Firstly, a few general reasons against using AI and other automated tools:

  • Environmental: Many of these tools have extremely high energy and water use. Can we justify using them in the midst of a mounting climate crisis?
  • Ethical/legal: Part of the reason these tools are so cheap is that they often use content created by humans without paying them for their work. This has led to widespread concerns about copyright violations and plagiarism.
  • Social: There are also concerns about the wider social impact of delegating complex cognitive tasks to machines: how will future generations develop their creative and critical thinking skills?

 

I won’t go into detail about these points here, as they’re discussed extensively elsewhere. But they are all big factors in why I now completely avoid using such tools (even if Google, Microsoft et al. seem determined to foist them on me). And they’re likely to be important considerations for many academic authors, too, particularly those working on issues of sustainability and social justice.

But what about the specific case of machine translation?

As I mentioned above, I have in the past dabbled with using machine translation in my own workflow, to see if it would help with my productivity and quality.
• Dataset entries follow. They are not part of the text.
DFT results

formula & symmetry & case & method & remark & result \\
\hline
V$_2$Mn$_3$Al & P4/mmm & - & r2SCAN & doubtful & lattice constant a 3.065 Å; lattice constant c 8.837 Å; density 5.874 g/cm³; mean distance to the nearest neighbour 2.597 Å \\
BaPbAl4S8 & P422 & -3% biaxial strain in the (100) plane & HSE06 & - & computed smallest direct gap 4.254 eV; energy relative to the unstrained cell 13.49 meV/atom; mean in-plane stress, positive in tension -2.971 GPa \\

Al2SeS in P2/m / MGGAC / mean electron effective mass 1.17 m_e
Mo3Ge in P4/mmm, No. 123 / DFT (PBEsol) / density of states within about 0.2 eV of the Fermi level 1.032 states/eV per atom / mean Fermi velocity 3.946 10⁵ m/s / Drude plasma energy (mean over directions) 6.324 eV / Drude plasma energy (in the basal plane) 6.212 eV / Drude plasma energy (along c) 6.543 eV / resistivity times mean free path, ρλ (mean over directions) 6.029 10⁻¹⁶ Ω m²
CaReF6 in R-3, No. 148, +1% biaxial strain in the (11-20) plane / PET-OMat-S (machine-learned potential) / energy relative to the unstrained cell 0.129 meV/atom / mean in-plane stress, positive in tension 0.000 GPa
Ga2S2Te in I41md, No. 109, +1.5% biaxial strain in the (110) plane / MACE-MPA-0 (machine-learned potential) / volume 28 Å³/atom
DFT results

At the B3LYP level, D023 HfAl$_{3}$ shows a unit-cell parameter a of 4.008 Å and a cell parameter along the c axis of 17.279 Å. In experiments on it, a = 3.98 Å (ZrAl3 type (DO23), slightly Al-rich).
According to DD-r2SCANH, Na$_{6}$Si$_{3}$OS$_{8}$ (P2$_{1}$/c) (r2SCAN-optimized structure) has a calculated bandgap of 5.89 eV. As measured, Na6Si3OS8 (monoclinic) has a band gap of 3.57 eV.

{"formula": "In1 O6 Y3", "sg": "Ia-3, #206", "xc": "HSE06", "computed lowest direct bandgap [eV]": 4.06, "computed electronic band gap Eg with SOC included [eV]": 3.99, "experiment": "Y1.5In0.5O3 (alloy, Ia-3): band gap = 4.7 eV (film, UV-vis transmission)"}
{"formula": "Ta6NbW3", "sg": "P21/m", "case": "(010) surface", "xc": "r2SCAN", "vacuum work function [eV]": 4.78}
{"formula": "Ge1 Pt1 S1", "sg": "Pca21, #29", "xc": "DD-r²SCANH with spin-orbit coupling", "excess of the smallest direct bandgap over the fundamental bandgap at the DD-r2SCANH level [eV]": 0.54}
{"formula": "tetragonal lead tetroxide", "xc": "r2SCAN", "clamped-ion permittivity ε∞ computed with the r2SCAN functional": 5.26}
{"formula": "Co1 Hf2 In1", "sg": "C2/m, #12", "case": "(001) surface", "xc": "RPBE", "RPBE adsorption energy of H [eV]": -0.98, "RPBE Ead(OH) [eV]": -2.10, "relative adsorption energy Ead(H) − Ead(OH) at the RPBE level [eV]": 1.12}
{"formula": "Ge11 N16 Zr1", "sg": "Pm, #6", "xc": "r²SCANh", "computed electronic band gap Eg with SOC included [eV]": 3.44, "theoretical density [g/cc]": 5.24, "energy relative to competing phases [meV atom⁻¹]": 49}
{"formula": "O2 Pb3 Sr9", "sg": "P-3m1, #164", "xc": "r2SCAN", "compression modulus [GPa]": 36}
{"formula": "Al1 Ca16 O48 V15", "sg": "P-1, #2", "xc": "r²SCAN+U", "mean atomic volume [Å³ per atom]": 10.7}
{"formula": "TeSe", "sg": "P1", "xc": "r2SCAN", "elastic shear modulus [GPa]": 9, "modulus of elasticity [GPa]": 23}
{"formula": "chalcopyrite CaGeN2", "xc": "r²SCAN+rVV10", "formation energy from the elements [eV per atom]": -0.87}
{"formula": "t-triiron boride", "sg": "I-4, #82", "case": "(110) surface", "xc": "RPBE", "remark": "on (110), next to B and Fe", "dissociative adsorption barrier of gas-phase N2 (RPBE) [eV]": 1.46, "transition-state energy ETS for dissociative adsorption of N2 with the RPBE functional [eV]": 1.46, "RPBE dissociative adsorption energy of N2 (adjacent fragments) [eV]": -0.30}
{"formula": "Ca48 Ge7 Mn1 O64", "sg": "Fm-3m, #225", "xc": "r2SCAN", "formation energy from the elements [eV per atom]": -2.96}
{"formula": "Al3 Fe1 O8 Sr2", "sg": "P21, #4", "xc": "r²SCAN+U", "theoretical density [g/cc]": 3.71, "energy relative to competing phases [meV atom⁻¹]": 22}
{"formula": "Ca2Rh3Si", "sg": "R-3m", "case": "(10-11) surface", "xc": "r2SCAN", "vacuum work function [eV]": 2.59}
{"formula": "Al53 In1 N54", "sg": "R3, #146", "xc": "r2SCAN", "mean atomic volume [Å³ per atom]": 10.5}
{"formula": "rock-salt PbSe", "sg": "Fm-3m", "xc": "r2SCAN", "compression modulus [GPa]": 52, "experiment": "bulk modulus = 47.9 GPa (rock salt, 298 K, high-pressure neutron powder diffraction)"}
{"formula": "Hf4 N4 Ta1", "sg": "I4/m, #87", "xc": "r2SCAN", "elastic shear modulus [GPa]": 158, "modulus of elasticity [GPa]": 395}
{"formula": "Au4 Cu3 In1", "sg": "I4/mmm, #139", "case": "(116) surface", "xc": "r2SCAN", "vacuum work function [eV]": 4.68}
{"formula": "Ge2 Te3", "sg": "P-3, #147", "xc": "HSE06", "computed lowest direct bandgap [eV]": 1.99, "computed electronic band gap Eg with SOC included [eV]": 1.87}
{"formula": "Ge1 Pb1 S2", "sg": "P21/m, #11", "xc": "r²SCAN+rVV10", "magnetization M [Bohr magnetons per atom]": 0.00}
{"formula": "Bi2 Mg1 Te4", "sg": "R-3m, #166", "xc": "rev-vdW-DF2", "magnetization M [Bohr magnetons per atom]": 0.00}
{"formula": "K3SbO4", "sg": "P2/c", "xc": "r2SCAN", "mean atomic volume [Å³ per atom]": 16.2}
{"formula": "Cu24PtTi3Mo4Se32", "sg": "Cm", "xc": "r2SCAN", "formation energy from the elements [eV per atom]": -0.46}
{"formula": "As1 Au1 I1", "sg": "Cmcm, #63", "xc": "r²SCAN+rVV10", "formation energy from the elements [eV per atom]": 0.06}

I purchased a one-year licence for DeepL, which is one of the most popular tools. However, I was very unsatisfied with the results for academic translations in particular: while in theory it speeds up the ‘easy bits’ of the texts – that is, the ones that are straightforwardly written and can be transposed more or less directly into English – you still have to redo all the ‘hard bits’ from scratch. And in German academic texts, there are a lot of hard bits.
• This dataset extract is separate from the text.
Computed values

HSE06+D3 run on NaCl-type KBr finished: Γ-point TO mode frequency = 127 cm^-1; vs measured: zone-centre TO phonon 116 cm⁻¹ (single crystal)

Moreover, because the machine-generated text can be so smoothly plausible, it takes a lot more mental effort to spot where it has phrased things unnaturally or introduced serious errors. The time savings I gained from the ‘easy bits’ were offset by having to go slowly through sections I hadn’t directly translated myself and make sure I hadn’t been misled by the machine output. Rushing through certain sections of the text is not compatible with carefully and conscientiously crafting a coherent translation. With academic translation especially, the bulk of the time in any case goes not into typing the words in English, but rather into researching terminology and into thinking carefully about how to structure ideas and arguments in a way that works for a new audience. Crucially, DeepL and other tools do not understand the texts they are working on: they will not identify factual or argumentative errors, they will not realise that someone or something being referred to one way in one sentence is the same person or thing being referred to using a different expression elsewhere, they will not be sensitive to granular context, they will not ask questions of the author if something is unclear or be able to explain and justify their translation choices.

Overall, it took just as long to complete the translations as if I’d done them without machine translation, and I was less happy with the results until I’d done even more tweaking and editing. So much for productivity gains!

And something that’s important to emphasise here: what I was doing was not MTPE but ‘MT-assisted translation’, where I was fully in control of the translation process and was paid appropriately to take my time carefully crafting the text – and even then, I wasn’t wholly satisfied with the quality. In MTPE, where the human post-editor is expected to work much faster. It’s less like translation and more like ‘damage control’ to remove the most serious errors from the MT-generated text. It is much cheaper for the client, but it comes at the expense of quality. Machine tools may be able to produce a text that is, say, 50/100 on the quality scale – but that doesn’t mean the post-editor can get to a text that’s 100/100 on the scale in half the time as if they’d done it from scratch.

In summary: it’s understandable why budget-conscious clients may find MTPE an attractive option. Just as long as they understand that the cost saving comes at the expense of quality. But if you do have the budget, and you want someone to work on your book or article with the same care, thought and attention that you did, if you want it to be shared with new audiences in a form that is not merely ‘good enough’ but engaging, accurate, comprehensible and well written, it is still worth paying for a professional human translator who can do the job properly.